It was a quiet weekday morning, Feb. 9, 1971 to be exact. I was baking my buns by the upstairs wall heater, trying to defrost before heading down for breakfast.

I had an early morning electronic music class at North Hollywood High, and I was excited to get to class to compose, when all of a sudden, at 6:05 a.m. our house began to pitch and roll, like a large mound of lava.

My twin sister Teresa came flying out of her bedroom shrieking “We’re all gonna die! We’re all gonna die!” as our 1928 two-story Tudor home began to shudder. I sat still, trying to remain calm. It wasn’t working and I wasn’t sure what to do.
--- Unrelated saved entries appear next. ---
Simulation summary

With HSE06, we obtain for the trigonal RhNaS2(11-20) surface (space group No. 164) (10.8 Å thick) a mean nearest-neighbour distance of 2.432 angstrom, a distance between the top and bottom atomic planes of the slab of 9.085 angstrom and a min. internuclear distance of 2.235 angstrom.
Calculations on weberite-type CrNiNa2F7 with HSE06 yield a net magnetization of 0.45 Bohr magnetons per atom.
With EAM (force field), we obtain for Co3NiPt4 (space group P1) a bulk modulus of 228 GPa.
With BEEF-vdW, we obtain for a (110) slab of AlCuPtMn (approximately 11 Å thick) a density of states within about 0.2 eV of the Fermi energy of 0.444 states/eV per atom, a spin polarization P close to the Fermi level of -13.87 % and a largest single-site spin moment (m_max) of 3.876 μ_B.
Calculations on rhombohedral Co3FeSc2 (space group No. 166) with BEEF-vdW yield a density of states within about 0.4 eV of the Fermi energy of 0.977 states/eV per atom, a spin polarization P close to the Fermi level of -40.08 % and a largest single-site spin moment (m_max) of 2.248 μ_B.
Calculations on tetragonal Pt2Co5Rh (space group No. 139) with r2SCAN yield an a of 5.339 angstrom and a length of lattice vector c of 7.137 angstrom.
Calculations on Sr4Cu2Al3 (space group C2/m) with PBEsol (remark: without LO-TO splitting) yield an ω_max(Γ) of 302 cm⁻¹.
With rev-vdW-DF2, we obtain for the tetragonal Au3Ca2Sr(101) surface (space group No. 123) (3.4 Å thick) (remark: doubtful: it includes the strain energy of another functional's geometry) a surface energy of 0.91 J/m².
With OFR2, we obtain for a neutral La-site vacancy (V_La) in rhombohedral AlRh3La2 (space group No. 166) (supercell size: 24 atoms, reference: pure elements) (remark: doubtful: it includes the strain energy of another functional's geometry) an E_form of 2.25 eV.
Calculations on Ba4Mg4SiGe3 (space group Pm) with r2SCAN yield an average distance d_avg from Si to the 4 nearest atoms of 2.900 angstrom and an average distance d_avg from Ge to the 4 nearest atoms of 2.924 angstrom.
With HSE06, we obtain for the monoclinic Pd5Pt2(001) surface (space group No. 12) (18.2 Å thick) an E_vac − EF of 4.77 eV.
With N12, we obtain for Cl replacing S (Cl_S) (next to 1 Hg and 3 Zn) in trigonal Zn3HgCd2S6 (space group No. 156) (1 out of 18) (remark: doubtful) a total spin moment per cell of 0.026 μ_B and a largest single-site spin moment (m_max) of 0.002 μ_B.
With PBEsol, we obtain for Sb replacing Fe (Sb_Fe) in full-Heusler AlFeCo2 (1 out of 8) a total spin moment per cell of 36.79 μ_B and a largest single-site spin moment (m_max) of 2.793 μ_B.
With MVS, we obtain for the monoclinic Mo8NbTa2(100) surface (space group No. 12) (7.8 Å thick) an E_vac − EF of 4.08 eV.
Calculations on triclinic Ni4Pt3PdFe6 (space group No. 1) with HSE03 (remark: doubtful: it includes the strain energy of another functional's geometry) yield a mixing enthalpy with respect to C2/m Fe3Pt2Ni2 and C2/m Fe3Pd2Ni2 of -6.948 meV per atom.
Calculations on the triclinic VCsS3(100) surface (space group No. 2) (10.3 Å thick) with r2SCAN (remark: doubtful: the gap is so narrow that the bands may be crossed or inverted) yield a theoretical energy band gap of 0.03 eV.
Calculations on a neutral Si vacancy in ZrPdSi (space group Pnma) (24-atom cell, from the pure elements) with r2SCAN+SOC (remark: doubtful: it includes the strain energy of another functional's geometry) yield an E_form of 3.47 eV.
Calculations on Nb substituting for Ti (12-fold site) in Ti6Ga2C (space group P4/mmm) (1 in 24) with PBEsol yield a substitution energy E_sub of 0.10 eV.
Calculations on the orthorhombic RhSr2BaO5(100) surface (space group No. 71) (3.8 Å thick) with HSE06 yield a largest single-site spin moment (m_max) of 0.638 μ_B.
With PBEsol, we obtain for monoclinic Fe2YLaCSi2 (space group No. 8) a density of states within about 0.4 eV of the Fermi energy of 0.520 states/eV per atom, a Voigt–Reuss–Hill shear modulus of 68.33 GPa, a Young's modulus (Voigt–Reuss–Hill average) of 170.9 GPa, a maximum phonon frequency at Γ (simulation cell) of 836.7 cm⁻¹, a mixing enthalpy with respect to C2/m Y2Fe2CSi2 and C2/m La2Fe2CSi2 of 24.41 meV per atom and a Hill-averaged Poisson ratio of 0.251.
With LDA, we obtain for neutral O in an interstitial position (O_i) in trigonal AsP (space group No. 156) (simulation box of 36 atoms) a density of states within about 0.4 eV of the Fermi energy of 0.192 states/eV per atom.
Calculations on a neutral Pd interstitial in BaPd4B (space group Pnma) (24-atom cell, from the pure elements) with AM05 (remark: doubtful: it includes the strain energy of another functional's geometry) yield an E_form of 2.36 eV.
With r2SCAN, we obtain for a sheet of Zr2TaSe6 a density of states within about 0.4 eV of the Fermi energy of 0.389 states/eV per atom.
With PBEsol, we obtain for tetragonal Co2DyGe2 (space group No. 139) a volume per atom of 15.3 Å³ per atom.
Calculations on Bi replacing As (Bi_As) in trigonal Mn2CaAs2 (space group No. 164) (1 out of 12) with GW (G0W0@r2SCAN) yield a theoretical largest gap near EF of 0.747 eV and a theoretical highest occupied to lowest unoccupied eigenvalue gap of 0.747 eV.
With LDA, we obtain for the (11-20) surface of BaTiSe3 (space group P3m1) (9.0 Å film) a valence band maximum below the vacuum level of 4.17 eV.
Calculations on the rock-salt SrS(110) surface (10.6 Å thick) with r2SCAN yield a surface energy of 0.94 J/m².
Calculations on neutral N in an interstitial position (N_i) in TiNiSi-type AlPdY (simulation box of 24 atoms) with r2SCAN yield a maximum displacement of a host atom from its unrelaxed position of 0.136 angstrom.
With RPA@r2SCAN, we obtain for orthorhombic W3NbC4 (space group No. 42) an enthalpy of formation of -0.21 eV atom⁻¹.
With BEEF-vdW, we obtain for tetragonal RaPo3 (space group No. 127) (remark: doubtful: it includes the strain energy of another functional's geometry) an enthalpy of formation of -0.74 eV atom⁻¹.
Calculations on the orthorhombic Sn2PbS2Se(001) surface (space group No. 36) (8.8 Å thick) with HSE06 (remark: doubtful: it includes the strain energy of another functional's geometry) yield a surface energy of 0.10 J/m².
With r2SCAN+rVV10, we obtain for L21 AlCo2Ti a density of states within about 0.4 eV of the Fermi energy of 0.343 states/eV per atom, a spin polarization P close to the Fermi level of 86.31 % and a largest single-site spin moment (m_max) of 0.814 μ_B. Experiment gives it an ordered moment of 0.35 μB (for Co).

My older brother Jim came out of his room and calmly began to usher us downstairs. Thankfully he had some levity in the situation since my sister and I were basket cases, and my mother was beside herself as well. I watched our upstairs chandelier begin to sway, as we scrambled downstairs before the plaster began to crumble from the vaulted ceiling.

For those of you who remember the 1971 earthquake, or Sylmar Earthquake, it was not a pretty day. Earthquakes are the norm in Los Angeles, but this was my first big one, and I assumed our house would be leveled with us inside of it.

Thankfully, we didn’t live in Sylmar, and our home didn’t undergo too much stress, aside from some cosmetic damage, but it was enough of a wake-up call to remind me to say some goodbyes, hellos and say “I love you,” in case the worst was yet to come.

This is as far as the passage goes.